Any help would be very very much appreciated.

Thanks very much for reading!

Rob

Category: 
Post Situation: 
Tue, 2020-08-18 06:40
Rob_Barringer

Hi Rob,

This is more a question of how to use MPI correctly with Rosetta and that would depend on how Rosetta was installed with MPI. I can share with you what my SLURM scripts look like.
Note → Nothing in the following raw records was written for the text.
1. Ga4GeSb2Se [I-42m], interstitial O atom (O_i): the study of a defect (r2SCAN, against HSE06's band edges) defect's formation energy in mid-gap, under the growth that favours it 1.77 eV, interstitial's formation energy in mid-gap, from its element -1.75 eV
2. Cu2SnSe2S [Cmc21]: r2SCAN+rVV10 formation energy -0.34 eV per atom
3. Ga7SbSe20 [Cm]: rev-vdW-DF2 formation energy -0.33 eV per atom
4. Zn8Ga15AlGe8N32 [I-4]: r2SCANh net magnetic moment 0.00 μB per atom
5. AcAg (110) [Pm-3m]: r2SCAN work function 2.88 eV
6. NbBO4 [I41/amd]: HSE06 theoretical band gap 4.28 eV
7. ordered Mg0.5Zn0.5S (010) [Pna21]: r2SCAN surface energy 0.56 J/m²
8. CaAl2Sb2O7 [R32]: HSEsol net magnetic moment 0.00 μB per atom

Computed values

| formula | symmetry | system | method | remark | result |
|---|---|---|---|---|---|
| Mo₄Nb₄W₃ | - | (110) surface slab, film thickness ~9 Å, plane indexed on the ordered lattice, Co replacing the outermost W atoms | HSEsol | doubtful | WF 4.12 eV |
| BBaPd₄ | Pnma | (001) surface plane, 11.9 Å thick | HSE | doubtful: it includes the strain energy of another functional's geometry | surface energy per unit area 0.85 J/m² |
| Ca₂O₅STi₂ | Fmm2 | - | MACE-MPA-0 (machine-learned potential) | - | enthalpy of formation -3.00 eV/atom |
| B₂CCoRhY | I-4m2 | - | r²SCAN | - | atomic volume 11.4 Å^3/atom |
| Ge₂LaNi₂Zr | P-3m1 | - | PET-OMat-S (machine-learned potential) | - | bulk modulus K 103 GPa |
| AgCu2Sn4 | - | (10-11) film, about 7 Å thick (on the ordered crystal's own axes), with In for the outermost Sn | optPBE-vdW | doubtful | N(E) within ~0.2 eV of EF 0.549 states/eV per atom |
| Fe2PtAl3 | P4/mmm | neutral Al vacancy (14-fold site), 24-atom cell | GGA-PBEsol | - | mean radial shift ⟨Δr⟩ of the defect's first neighbours (negative if inward) -0.050 Å; largest atomic shift in the host crystal 0.232 Å |
| Ga₂Pt₄Sr | P4₂/mnm | (001) surface plane, 10.0 Å thick | HSE | doubtful: it includes the strain energy of another functional's geometry | surface energy per unit area 1.44 J/m² |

Task: estimate the DFT (PBEsol) result for ScAl3N4 in P3m1.
Answer: atomic volume 11.4 Å³ per atom

When Al (Fm-3m) is measured, the volume is 16.60 Å³/atom (diffraction).
Task: estimate the DFT (r2SCAN) result for hcp aluminium in P6_3/mmc.
Answer: atomic volume 16.0 Å³ per atom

Computed values

We ran DFT-r2SCAN on Ba₂Pd₆SiSb (space group R3̄m) and found that its density of states at the Fermi level is 0.42 per eV per atom.

We ran DFT-r2SCAN on Pd₅Pt₂Au (space group C2/m) and found that its density of states at the Fermi level is 1.42 per eV per atom.

When Ni₆IrCu₂ (space group C2/m) is calculated with DFT-r2SCAN, the density of states at the Fermi level is 1.09 per eV per atom.

We ran DFT-r2SCAN on SrIr2Zn5 (space group Immm) and found that its density of states at the Fermi level is 0.35 per eV per atom.

We ran DFT-r2SCAN on LaFe6Sn6 (space group P6/mmm) and found that its density of states at the Fermi level is 0.51 per eV per atom.

We ran DFT-r2SCAN on MgV₂Pt₉ (space group P4/mmm) and found that its density of states at the Fermi level is 0.71 per eV per atom.

When Mn₃CrS₈ (space group R3̄m) is calculated with r2SCAN+rVV10, the density of states at the Fermi level is 0.24 per eV per atom.

When Cr₂Rh₆Pt (space group C2/m) is calculated with DFT-r2SCAN, the density of states at the Fermi level is 1.05 per eV per atom.

We ran DFT-r2SCAN on MgPdIn (space group Pnma) and found that its density of states at the Fermi level is 0.33 per eV per atom.

When Sr3Zn3In2 (space group Cmcm) is calculated with DFT-r2SCAN, the density of states at the Fermi level is 0.55 per eV per atom.

When ScCoIr₂B₂ (space group Cmmm) is calculated with DFT-r2SCAN, the density of states at the Fermi level is 0.24 per eV per atom.

When Ni₂Fe₃Ti(PO₄)₆ (space group R3) is calculated with r2SCAN+U, the density of states at the Fermi level is 0.26 per eV per atom.

We ran DFT-r2SCAN on La7Ir5 (space group C2/m) and found that its density of states at the Fermi level is 0.60 per eV per atom.

When ScNiRhCu (space group Pmmm) is calculated with DFT-r2SCAN, the density of states at the Fermi level is 0.58 per eV per atom.

We ran DFT-r2SCAN on Mn₂Pd₉In (space group P4/mmm) and found that its density of states at the Fermi level is 0.73 per eV per atom.

When NaEuO₂ (space group C2/c) is calculated with DFT-r2SCAN, the density of states at the Fermi level is 0.057 per eV per atom.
Computed values

C₁₀H₁₀F₆O (space group P1̄, no. 2) was studied in r2SCAN+rVV10, where its Vzz at the O nucleus equals -17.3 ×10²¹ V/m², its η of the EFG at O equals 0.30, its magnitude of the O quadrupole coupling constant equals 10.7 MHz and its highest NQR transition frequency for O equals 3.16 MHz.
Within r2SCAN, NaCu2(SeO4)2(OH)2 (space group C2/m) is found to have a Vzz at the Na nucleus of 0.50 ×10²¹ V/m², a η of the EFG at Na of 0.94, a magnitude of the Na quadrupole coupling constant of 1.27 MHz, a highest NQR transition frequency for Na of 0.721 MHz, a Vzz at the Cu nucleus of -17.8 ×10²¹ V/m² and a η of the EFG at Cu of 0.08.
NiPd₃ (space group Pm3̄m, no. 221) was studied in r2SCAN, where its Vzz at the Ni nucleus equals 0.00 ×10²¹ V/m², its Vzz at the Pd nucleus equals -0.96 ×10²¹ V/m², its η of the EFG at Pd equals 0.00, its magnitude of the Pd quadrupole coupling constant equals 15.3 MHz and its highest NQR transition frequency for Pd equals 4.60 MHz.
Within r2SCAN+rVV10, CsRbNa₂I₄ (space group P2/m, no. 10) is found to have a Vzz at the Cs nucleus of -5.37 ×10²¹ V/m², a η of the EFG at Cs of 0.26, a magnitude of the Cs quadrupole coupling constant of 0.445 MHz, a highest NQR transition frequency for Cs of 0.095 MHz, a Vzz at the Rb nucleus of -2.63 ×10²¹ V/m² and a η of the EFG at Rb of 0.19.
RbAgTe (space group Pmma, no. 51) was studied in r2SCAN+rVV10, where its Vzz at the Rb nucleus equals 3.65 ×10²¹ V/m², its η of the EFG at Rb equals 0.21, its magnitude of the Rb quadrupole coupling constant equals 11.8 MHz, its highest NQR transition frequency for Rb equals 5.93 MHz, its Vzz at the Ag nucleus equals -18.7 ×10²¹ V/m² and its η of the EFG at Ag equals 0.18.
Within r2SCAN, Ta₂NbFe₃ (space group P4/mmm, no. 123) is found to have a Vzz at the Ta nucleus of 0.68 ×10²¹ V/m², a η of the EFG at Ta of 0.00, a magnitude of the Ta quadrupole coupling constant of 52.0 MHz, a highest NQR transition frequency for Ta of 11.1 MHz, a Vzz at the Nb nucleus of -0.49 ×10²¹ V/m² and a η of the EFG at Nb of 0.00.
Zr₂RhGa₃ (space group Cm, no. 8) was studied in r2SCAN, where its Vzz at the Rh nucleus equals 5.04 ×10²¹ V/m² and its η of the EFG at Rh equals 0.76.
La₃AgSi₂ (space group Pnma, no. 62) was studied in r2SCAN, where its Vzz at the Ag nucleus equals 17.4 ×10²¹ V/m² and its η of the EFG at Ag equals 0.11.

The one attached will run 59 (not 60, 1 is a master node) independent docking processes.

Also, whenever running any Rosetta process with mpi, be sure to include the following flags:

-jd2:failed_job_exception false
-mpi_tracer_to_file     logs/docking_tracer.out

 

Hope this helps,

Shourya

#!/bin/sh

#SBATCH --job-name=docking_job
#SBATCH --partition=mpi
#SBATCH --time=60:0:0
#SBATCH --ntasks=60
#SBATCH --mem=200GB
#SBATCH --output logs/docking.%j.out
#SBATCH --error logs/docking.%j.err

# loading and unloading modules
module load gcc/6.2.0
module load openmpi/3.1.0

# job description
ROSETTABIN=$HOME/Rosetta/main/source/bin
ROSETTAEXE=docking_protocol
COMPILER=mpi.linuxgccrelease
EXE=$ROSETTABIN/$ROSETTAEXE.$COMPILER

# running with a date and time stamp
echo Starting MPI job running $EXE
date
ulimit -l unlimited
time mpirun -np 60 $EXE @docking_flags
date

 

Sun, 2020-09-20 16:06
ssrb

Hi Shourya,

Thanks a lot for commenting, I fear that this was a learning curve in basic script-writing!

After asking around my lab, it appears that I did not need to use the MPI version of the software at all! I was under the impression I had to, but apparently when submitting a script on slurm, the normal version of docking protocols in Rosetta are fine to use and the program distributes to the nodes correctly, so long as you add appropriate the appropriate prefix, suffix and silent file outputs.

For posterity, in case anybody comes across this post and has the same issue, this is the script I used:

#!/bin/bash

#SBATCH --job-name=N00b_j0b
#SBATCH --partition=serial
#SBATCH --nodes=2
#SBATCH --ntasks-per-node=1
#SBATCH --cpus-per-task=1
#SBATCH --time=72:00:00
#SBATCH --mem-per-cpu=4500M
#SBATCH --array=1-48

module load apps/rosetta/2018.33

srun docking_protocol.linuxgccrelease @Flag_48_arrays -out:suffix $SLURM_ARRAY_TASK_ID -out:prefix $SLURM_JOBID -out:file:silent 48_array_docks_$SLURM_ARRAY_TASK_ID


Thanks again for your help, I'll be sure to defer to this comment again if I ever need MPI help!

Rob

Fri, 2020-09-25 05:45
Rob_Barringer